# EXERCISE:
Line by line, copy out the data that follows.

# DATA SHOWN:
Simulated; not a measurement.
{"material": "R-3c Ba₃W₂O₉(11-23) on R-3c PrAlO₃(11-20)", "family": "junctions of semiconductors and insulators", "design": {"substrate": "PrAlO3", "film": "Ba3W2O9", "fit": 1}, "method": "One abrupt interface between two stoichiometric slabs in vacuum, at 0 K, with the film strained to the substrate. Indices are on the axes of each space group's standard setting. Each crystal was relaxed beforehand in r²SCAN+rVV10 in VASP. The learned potential PET-MAD ranked its faces and endings, and with D3 chose the arrangement, and but for magnetic metals and some other magnets set the film's thinning and inner displacements and each slab's far face, which DFT holds as they are. r²SCAN+rVV10 in our DFT code (PAW, 480 eV, dipole correction) relaxed up to 6 Å on each side of the interface, and the same atoms of each slab alone, for up to three pairs of endings. The values are those of the pair with the highest work of separation less the cost of its two cuts, which is the potential's less what the bare slabs gain in DFT. Band edges are those of the unstrained bulk crystals in HSE06, plus any spin–orbit shift from r²SCAN in VASP, lined up by the atoms' potentials in each slab's middle, and followed to the interface along any field there.", "check_against_measurements": {"summary": "The valence offsets were compared with published measurements on 103 pairs, whatever face was measured, and the conduction offsets on 40, many of them derived from measured gaps. They were 0.91 and 0.93 eV off (root mean square). Half of the valence offsets were within 0.38 eV, but 19 missed by over 1 eV, and the worst by 3.9 eV. Sorted afterwards, those with a face that is said to be made neutral by a partly filled plane, or with a warning of a field, did no better than predicting no change, and those with a gap of over 6 eV were about 1.2 eV off. The work and the dipole are unchecked. About a fifth of the library was added after this comparison: most of its magnets, ordered alloys and semimetals, every crystal of over 24 atoms, and those with Pr, Nd or a noble gas.", "properties": {"valence offset": {"bar": "missed, with a mean error in a change of 0.92 eV, against a bar of 0.35 and 1.76 for predicting no change", "least_change_taken_as_resolved": "0.95 eV"}, "conduction offset": {"bar": "missed, with a mean error in a change of 0.70 eV, against a bar of 0.35 and 1.42 for predicting no change", "least_change_taken_as_resolved": "0.95 eV"}}}, "warnings": ["The 4f electrons of Pr are held in the core, as for a trivalent atom, by pslibrary's PAW files with an added f projector that was set by agreement with VASP.", "In real PrAlO₃, 4f levels can lie inside this gap, which may then be narrower by over 1 eV, with a higher valence edge, and neither code has them.", "Only those faces of Ba₃W₂O₉ that have small cells were tried, so it may have one of lower energy.", "Nothing tests how far the two crystals would react in time, or whether this interface could be grown. Other faces, endings or oxygen contents can give very different values."], "caution": "Some of these results are doubtful; see the notes after them.", "substrate": {"formula": "PrAlO3", "space_group": "R-3c", "lattice_lengths_A": [5.335, 5.335, 12.949], "face": "(11-20)", "cells_in_the_ending": 1, "outer_planes_before_relaxing": "O₂, Pr₂Al₂O at 1.4 Å, O at 1.7 Å, O₄ at 2.8 Å (the cut goes through a plane of O₄, and 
"optB88-vdW": [0.61, 1.17, 2.2, 4.1, 5.5], "RPBE": [0.43, 1.19, 2.0, 4.0, 5.4], "bonds_at_the_saddle": "C–H 1.65 Å", "log10_prefactor": 14.4}, {"step": "CH3N(CH3)CH2C(CH3)O* → CH3N(CH3)CH2C(CH3)O(g)", "times": "2", "rev-vdW-DF2": [2.02, 2.02, -0.7, 2.9, 5.3], "r²SCAN+rVV10": [2.35, 2.35, -4.2, 0.0, 2.9], "optB88-vdW": [2.06, 2.06, -1.1, 2.5, 5.0], "RPBE": [0.53, 0.53, 13.0, 13.1, 13.1], "log10_prefactor": 20.6}, {"step": "2 H* → H2*", "rev-vdW-DF2": [-0.04, 0.4, 9.3, 10.1, 10.7], "r²SCAN+rVV10": [-0.05, 0.37, 9.7, 10.4, 10.9], "optB88-vdW": [-0.09, 0.4, 9.4, 10.2, 10.7], "RPBE": [-0.01, 0.47, 8.7, 9.6, 10.2], "bonds_at_the_saddle": "H–H 1.59 Å", "log10_prefactor": 13.7}, {"step": "H2* → H2(g)", "rev-vdW-DF2": [0.58, 0.58, 9.0, 9.9, 10.6], "r²SCAN+rVV10": [0.73, 0.73, 7.4, 8.6, 9.5], "optB88-vdW": [0.52, 0.52, 9.7, 10.5, 11.1], "RPBE": [0.37, 0.37, 11.2, 11.7, 12.1], "log10_prefactor": 15.0}, {"step": "Ni* → Ni(s)", "reaction_energy_eV": {"rev-vdW-DF2": -0.06, "r²SCAN+rVV10": -0.2, "optB88-vdW": -0.02, "RPBE": 0.08}}, {"step": "1/2 Ni(s) + Si* → 1/2 NiSi2(s)", "times": "2", "reaction_energy_eV": {"rev-vdW-DF2": -0.05, "r²SCAN+rVV10": -0.16, "optB88-vdW": -0.03, "RPBE": 0.04}}]}, {"dose": "SiH3Cl", "sum": "2 SiH3Cl(g) → 2 H2(g) + 2 HCl(g) + 2 Si*", "steps": [{"step": "SiH3Cl(g) → SiH3Cl*", "times": "2", "rev-vdW-DF2": [-1.84, 0.0, 5.0, 5.0, 4.9], "r²SCAN+rVV10": [-2.12, 0.0, 5.0, 5.0, 4.9], "optB88-vdW": [-1.7, 0.0, 5.0, 5.0, 4.9], "RPBE": [-1.07, 0.0, 5.0, 5.0, 4.9]}, {"step": "SiH3Cl* → SiH2Cl* + H*", "times": "2", "rev-vdW-DF2": [-0.38, 0.04, 12.9, 13.0, 13.0], "r²SCAN+rVV10": [-0.49, 0.04, 12.9, 13.0, 13.0], "optB88-vdW": [-0.24, 0.05, 12.8, 12.9, 12.9], "RPBE": [-0.37, 0.05, 12.8, 12.9, 12.9], "bonds_at_the_saddle": "Si–H 2.10 Å", "log10_prefactor": 13.3}, {"step": "SiH2Cl* → SiHCl* + H*", "times": "2", "rev-vdW-DF2": [0.29, 0.3, 10.7, 11.2, 11.6], "r²SCAN+rVV10": [0.35, 0.35, 10.1, 10.8, 11.3], "optB88-vdW": [0.3, 0.33, 10.4, 10.9, 11.3], "RPBE": [0.25, 0.28, 10.9, 11.4, 11.7], "bonds_at_the_saddle": "Si–H 2.27 Å", "log10_prefactor": 13.9},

# ANSWER AREA:
Simulated; not a measurement.
{"material": "R-3c Ba₃W₂O₉(11-23) on R-3c PrAlO₃(11-20)", "family": "junctions of semiconductors and insulators", "design": {"substrate": "PrAlO3", "film": "Ba3W2O9", "fit": 1}, "method": "One abrupt interface between two stoichiometric slabs in vacuum, at 0 K, with the film strained to the substrate. Indices are on the axes of each space group's standard setting. Each crystal was relaxed beforehand in r²SCAN+rVV10 in VASP. The learned potential PET-MAD ranked its faces and endings, and with D3 chose the arrangement, and but for magnetic metals and some other magnets set the film's thinning and inner displacements and each slab's far face, which DFT holds as they are. r²SCAN+rVV10 in our DFT code (PAW, 480 eV, dipole correction) relaxed up to 6 Å on each side of the interface, and the same atoms of each slab alone, for up to three pairs of endings. The values are those of the pair with the highest work of separation less the cost of its two cuts, which is the potential's less what the bare slabs gain in DFT. Band edges are those of the unstrained bulk crystals in HSE06, plus any spin–orbit shift from r²SCAN in VASP, lined up by the atoms' potentials in each slab's middle, and followed to the interface along any field there.", "check_against_measurements": {"summary": "The valence offsets were compared with published measurements on 103 pairs, whatever face was measured, and the conduction offsets on 40, many of them derived from measured gaps. They were 0.91 and 0.93 eV off (root mean square). Half of the valence offsets were within 0.38 eV, but 19 missed by over 1 eV, and the worst by 3.9 eV. Sorted afterwards, those with a face that is said to be made neutral by a partly filled plane, or with a warning of a field, did no better than predicting no change, and those with a gap of over 6 eV were about 1.2 eV off. The work and the dipole are unchecked. About a fifth of the library was added after this comparison: most of its magnets, ordered alloys and semimetals, every crystal of over 24 atoms, and those with Pr, Nd or a noble gas.", "properties": {"valence offset": {"bar": "missed, with a mean error in a change of 0.92 eV, against a bar of 0.35 and 1.76 for predicting no change", "least_change_taken_as_resolved": "0.95 eV"}, "conduction offset": {"bar": "missed, with a mean error in a change of 0.70 eV, against a bar of 0.35 and 1.42 for predicting no change", "least_change_taken_as_resolved": "0.95 eV"}}}, "warnings": ["The 4f electrons of Pr are held in the core, as for a trivalent atom, by pslibrary's PAW files with an added f projector that was set by agreement with VASP.", "In real PrAlO₃, 4f levels can lie inside this gap, which may then be narrower by over 1 eV, with a higher valence edge, and neither code has them.", "Only those faces of Ba₃W₂O₉ that have small cells were tried, so it may have one of lower energy.", "Nothing tests how far the two crystals would react in time, or whether this interface could be grown. Other faces, endings or oxygen contents can give very different values."], "caution": "Some of these results are doubtful; see the notes after them.", "substrate": {"formula": "PrAlO3", "space_group": "R-3c", "lattice_lengths_A": [5.335, 5.335, 12.949], "face": "(11-20)", "cells_in_the_ending": 1, "outer_planes_before_relaxing": "O₂, Pr₂Al₂O at 1.4 Å, O at 1.7 Å, O₄ at 2.8 Å (the cut goes through a plane of O₄, and 
"optB88-vdW": [0.61, 1.17, 2.2, 4.1, 5.5], "RPBE": [0.43, 1.19, 2.0, 4.0, 5.4], "bonds_at_the_saddle": "C–H 1.65 Å", "log10_prefactor": 14.4}, {"step": "CH3N(CH3)CH2C(CH3)O* → CH3N(CH3)CH2C(CH3)O(g)", "times": "2", "rev-vdW-DF2": [2.02, 2.02, -0.7, 2.9, 5.3], "r²SCAN+rVV10": [2.35, 2.35, -4.2, 0.0, 2.9], "optB88-vdW": [2.06, 2.06, -1.1, 2.5, 5.0], "RPBE": [0.53, 0.53, 13.0, 13.1, 13.1], "log10_prefactor": 20.6}, {"step": "2 H* → H2*", "rev-vdW-DF2": [-0.04, 0.4, 9.3, 10.1, 10.7], "r²SCAN+rVV10": [-0.05, 0.37, 9.7, 10.4, 10.9], "optB88-vdW": [-0.09, 0.4, 9.4, 10.2, 10.7], "RPBE": [-0.01, 0.47, 8.7, 9.6, 10.2], "bonds_at_the_saddle": "H–H 1.59 Å", "log10_prefactor": 13.7}, {"step": "H2* → H2(g)", "rev-vdW-DF2": [0.58, 0.58, 9.0, 9.9, 10.6], "r²SCAN+rVV10": [0.73, 0.73, 7.4, 8.6, 9.5], "optB88-vdW": [0.52, 0.52, 9.7, 10.5, 11.1], "RPBE": [0.37, 0.37, 11.2, 11.7, 12.1], "log10_prefactor": 15.0}, {"step": "Ni* → Ni(s)", "reaction_energy_eV": {"rev-vdW-DF2": -0.06, "r²SCAN+rVV10": -0.2, "optB88-vdW": -0.02, "RPBE": 0.08}}, {"step": "1/2 Ni(s) + Si* → 1/2 NiSi2(s)", "times": "2", "reaction_energy_eV": {"rev-vdW-DF2": -0.05, "r²SCAN+rVV10": -0.16, "optB88-vdW": -0.03, "RPBE": 0.04}}]}, {"dose": "SiH3Cl", "sum": "2 SiH3Cl(g) → 2 H2(g) + 2 HCl(g) + 2 Si*", "steps": [{"step": "SiH3Cl(g) → SiH3Cl*", "times": "2", "rev-vdW-DF2": [-1.84, 0.0, 5.0, 5.0, 4.9], "r²SCAN+rVV10": [-2.12, 0.0, 5.0, 5.0, 4.9], "optB88-vdW": [-1.7, 0.0, 5.0, 5.0, 4.9], "RPBE": [-1.07, 0.0, 5.0, 5.0, 4.9]}, {"step": "SiH3Cl* → SiH2Cl* + H*", "times": "2", "rev-vdW-DF2": [-0.38, 0.04, 12.9, 13.0, 13.0], "r²SCAN+rVV10": [-0.49, 0.04, 12.9, 13.0, 13.0], "optB88-vdW": [-0.24, 0.05, 12.8, 12.9, 12.9], "RPBE": [-0.37, 0.05, 12.8, 12.9, 12.9], "bonds_at_the_saddle": "Si–H 2.10 Å", "log10_prefactor": 13.3}, {"step": "SiH2Cl* → SiHCl* + H*", "times": "2", "rev-vdW-DF2": [0.29, 0.3, 10.7, 11.2, 11.6], "r²SCAN+rVV10": [0.35, 0.35, 10.1, 10.8, 11.3], "optB88-vdW": [0.3, 0.33, 10.4, 10.9, 11.3], "RPBE": [0.25, 0.28, 10.9, 11.4, 11.7], "bonds_at_the_saddle": "Si–H 2.27 Å", "log10_prefactor": 13.9},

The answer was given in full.